What we don’t hear or maybe don’t want to listen to is the story of that ugly fish, the Atlantic cod. It was a resource that would take tens of thousands of people over the edge when it collapsed. It was economic suicide and thirty years later there are still no jobs and the Maritimes has still not recovered.

Is that our employment future or can we learn something from the cod? Do we need to pump all the oil at once or cut all the trees or fish all the fish as quickly as possible? There are jobs at stake and that mirrors the cod fishery.

In Atlantic Canada, they waited too long while believing in the false economy and false prophets who promoted jobs over common sense. It was a lethal mixture of denial and inaction and instead of having a vibrant, sustainable and managed fishery today; they have no industry and little in the way of an economy. Thirty years of unemployment in their prime resource sector suggests a “jobs at any cost” mentality is a failed political ideology and economic theory.
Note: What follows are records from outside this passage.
# Simulated properties of Mg5Sb4S2O9, polymorph S1 (part 2 of 2)

The nominal charges in Mg5Sb4S2O9 are Mg +2, Sb +3, S -2 and O -2. A structure search gave the polymorphs and their orderings their names. “The learned potential” is the interatomic potential of that search. PET-MAD and PET-OMat are open learned potentials, and are named wherever they're used. These logs supplement a report on the compound, whose other calculations supply the inputs that aren't derived here.

S1, an ordered state, as relaxed in r²SCAN+rVV10 with no U, in fractional coordinates:
P-1; a 7.973, b 8.091, c 10.856, α 98.3, β 106.7, γ 100.0
Mg 1c 0.000 0.500 0.000
Mg 2i 0.787 0.486 0.708
Mg 2i 0.455 0.615 0.614
Mg 2i 0.221 0.460 0.804
Mg 2i 0.593 0.423 0.901
Mg 1g 0.000 0.500 0.500
Sb 2i 0.675 0.787 0.948
Sb 2i 0.346 0.186 0.584
Sb 2i 0.845 0.122 0.789
Sb 2i 0.102 0.772 0.734
S 2i 0.931 0.231 0.616
S 2i 0.530 0.972 0.676
O 2i 0.047 0.610 0.842
O 2i 0.878 0.640 0.596
O 2i 0.450 0.636 0.939
O 2i 0.225 0.606 0.658
O 2i 0.653 0.642 0.780
O 2i 0.788 0.339 0.851
O 2i 0.373 0.308 0.759
O 2i 0.189 0.369 0.964
O 2i 0.532 0.375 0.568
Mg has 5 or 6 S/O at 1.94–2.78 Å (uncounted ones from 2.42); Sb has 3 S/O at 1.94–2.59 Å.
By those neighbours, the Mg polyhedra share corners and edges with one another and form sheets; the Sb polyhedra share corners with one another and form isolated groups. All the bonds between cations and anions together form a three-dimensional network.

A calculation below may use another cell or other axes, or relax the structure again.

## Surface energies, cleavage and equilibrium shape of Mg₅Sb₄S₂O₉, polymorph S1

### Set-up

The slabs are cut from polymorph S1, as DFT relaxed it. Miller indices refer to the conventional P-1 cell with a = 7.973, b = 8.091 and c = 10.856 Å, α = 98.3°, β = 106.7° and γ = 100.0°.

A face's energy γ is what it costs to make a unit of its area, found from a slab with two faces: γ = (E_slab − N e_crystal)/2A, where the slab has N atoms and A is the area of one side. It sets which faces a crystal shows, where it cleaves, and how much small particles or thin films pay for their surface.

The many faces and cuts are ranked first in PET-MAD, an open machine-learned potential trained on r²SCAN, with the D3 dispersion correction added. The faces tried are the lattice's densest planes and those whose planes of atoms lie furthest apart. Each is cut between every two planes of atoms, through a plane whose atoms can be shared between the two sides, and along the path that breaks the weakest bonds, which needn't be flat. Every slab has the crystal's own composition. The lowest cuts are relaxed with their middle held, first in their own symmetry and then after a random shake of 0.1 Å.

### The ranking in PET-MAD

| Face | Spacing of lattice planes (Å) | Widest empty space between planes of atoms (Å) | Faces of its kind, with their opposites |
| --- | --- | --- | --- |
| (001) | 10.17 | 0.69 | 2 |
| (010) | 7.79 | 0.73 | 2 |
| (100) | 7.44 | 0.74 | 2 |
| (1 0 −1) | 7.21 | 0.41 | 2 |
| (0 1 −1) | 6.92 | 0.60 | 2 |
| (1 −1 0) | 6.12 | 0.35 | 2 |
| (011) | 5.65 | 0.40 | 2 |
| (−1 1 1) | 5.50 | 0.45 | 2 |
| (101) | 5.25 | 0.82 | 2 |
| (1 1 −1) | 5.11 | 0.47 | 2 |
| (2 0 −3) | 3.04 | 0.74 | 2 |
| (1 0 −2) | 5.01 | 0.71 | 2 |

For the cuts that were relaxed the program returned the following, with energies in J/m². Each relaxation has at most 90 steps, and a shake is kept only if it gains over 0.02 J/m² and 4%. A result is rejected if an atom moves over 3 Å, atoms come too close, the slab swells by 2.4 Å or its surface energy falls below −0.03 J/m², which may also drop a real reconstruction. Broken bonds are counted for one surface cell, whose area is given. A bond's cutoff is put in the widest gap among that pair's distances in the crystal, between 1.15 and 1.4 times the shortest, which gives 2.57 Å for Mg–O, 2.47 Å for Sb–O, 3.47 Å for Mg–S and 3.05 Å for Sb–S.

| Face | Atoms | Area (Å²) | Like sides | Broken bonds | Largest move (Å) | As cut | Relaxed | Shaken |
| --- | --- | --- | --- | --- | --- | --- | --- | --- |
| (010) | 80 | 82.9 | yes | 2 Mg–S | 0.18 | 0.303 | 0.255 | 0.255 |
| (010) | 80 | 82.9 | yes | 4 Sb–S | 1.21 | 0.960 | 0.366 | 0.366 |
| (010) | 80 | 82.9 | no | 2 Sb–S, 1 Mg–S | 2.64 | 0.760 | 0.475 | 0.475 |
| (010) | 80 | 82.9 | no | 2 Sb–S, 1 Sb–O, 1 Mg–S | 1.46 | 0.948 | 0.680 | 0.680 |
| (011) | 80 | 114.4 | no | 3 Mg–S, 4 Mg–O | 0.48 | 0.944 | 0.803 | 0.803 |
| (0 1 −1) | 80 | 93.4 | no | 4 Mg–O, 3 Mg–S | 0.77 | 1.081 | 0.831 | 0.831 |
| (0 1 −1) | 80 | 93.4 | no | 2 Sb–O, 6 Mg–O, 2 Mg–S | 1.46 | 1.516 | 0.874 | 0.874 |
| (0 1 −1) | 160 | 186.9 | no | 11 Mg–O, 3 Sb–O, 4 Mg–S | 1.33 | 1.421 | 0.875 | 0.875 |
| (011) | 160 | 228.8 | yes | 4 Sb–O, 18 Mg–O, 4 Mg–S | 1.29 | 1.260 | 0.881 | 0.881 |
| (001) | 160 | 127.0 | yes | 2 Mg–S, 8 Mg–O | 0.94 | 1.223 | 0.888 | 0.888 |
| (100) | 80 | 86.9 | no | 1 Sb–O, 1 Sb–S, 7 Mg–O | 1.08 | 1.452 | 0.897 | 0.897 |
| (1 1 −1) | 80 | 126.6 | no | 9 Mg–O, 6 Mg–S | 0.67 | 1.307 | 0.899 | 0.899 |
| (1 −1 0) | 80 | 105.5 | no | 8 Mg–O, 1 Mg–S, 1 Sb–S | 1.34 | 1.341 | 0.906 | 0.906 |
| (1 0 −2) | 80 | 128.9 | yes | 4 Mg–S, 12 Mg–O | 0.44 | 1.305 | 0.924 | 0.924 |
| (1 1 −1) | 80 | 126.6 | no | 2 Sb–O, 7 Mg–O, 1 Sb–S, 3 Mg–S | 1.24 | 1.405 | 0.965 | 0.965 |
| (101) | 160 | 246.0 | no | 2 Sb–S, 3 Mg–S, 4 Sb–O, 16 Mg–O | 1.02 | 1.391 | 0.965 | 0.965 |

So, is our destiny that of the cod fishery? It is certainly heading that way. But I think we still have a chance to reconsider. What has me concerned, though, is the total lack of political will and leadership. Just like the once bountiful cod fishery, everyone knows what we’re doing and the methods we’re using have no long-term prospects. But it is politically expedient to ignore that future in return for being elected today.

Jobs are important, in fact they are vital but Atlantic Canada learned that without a balanced, integrated and well-managed resource economy, the jobs everyone longs for couldn’t be sustained. It was a hard and painful lesson and I wonder if we are willing to learn from it.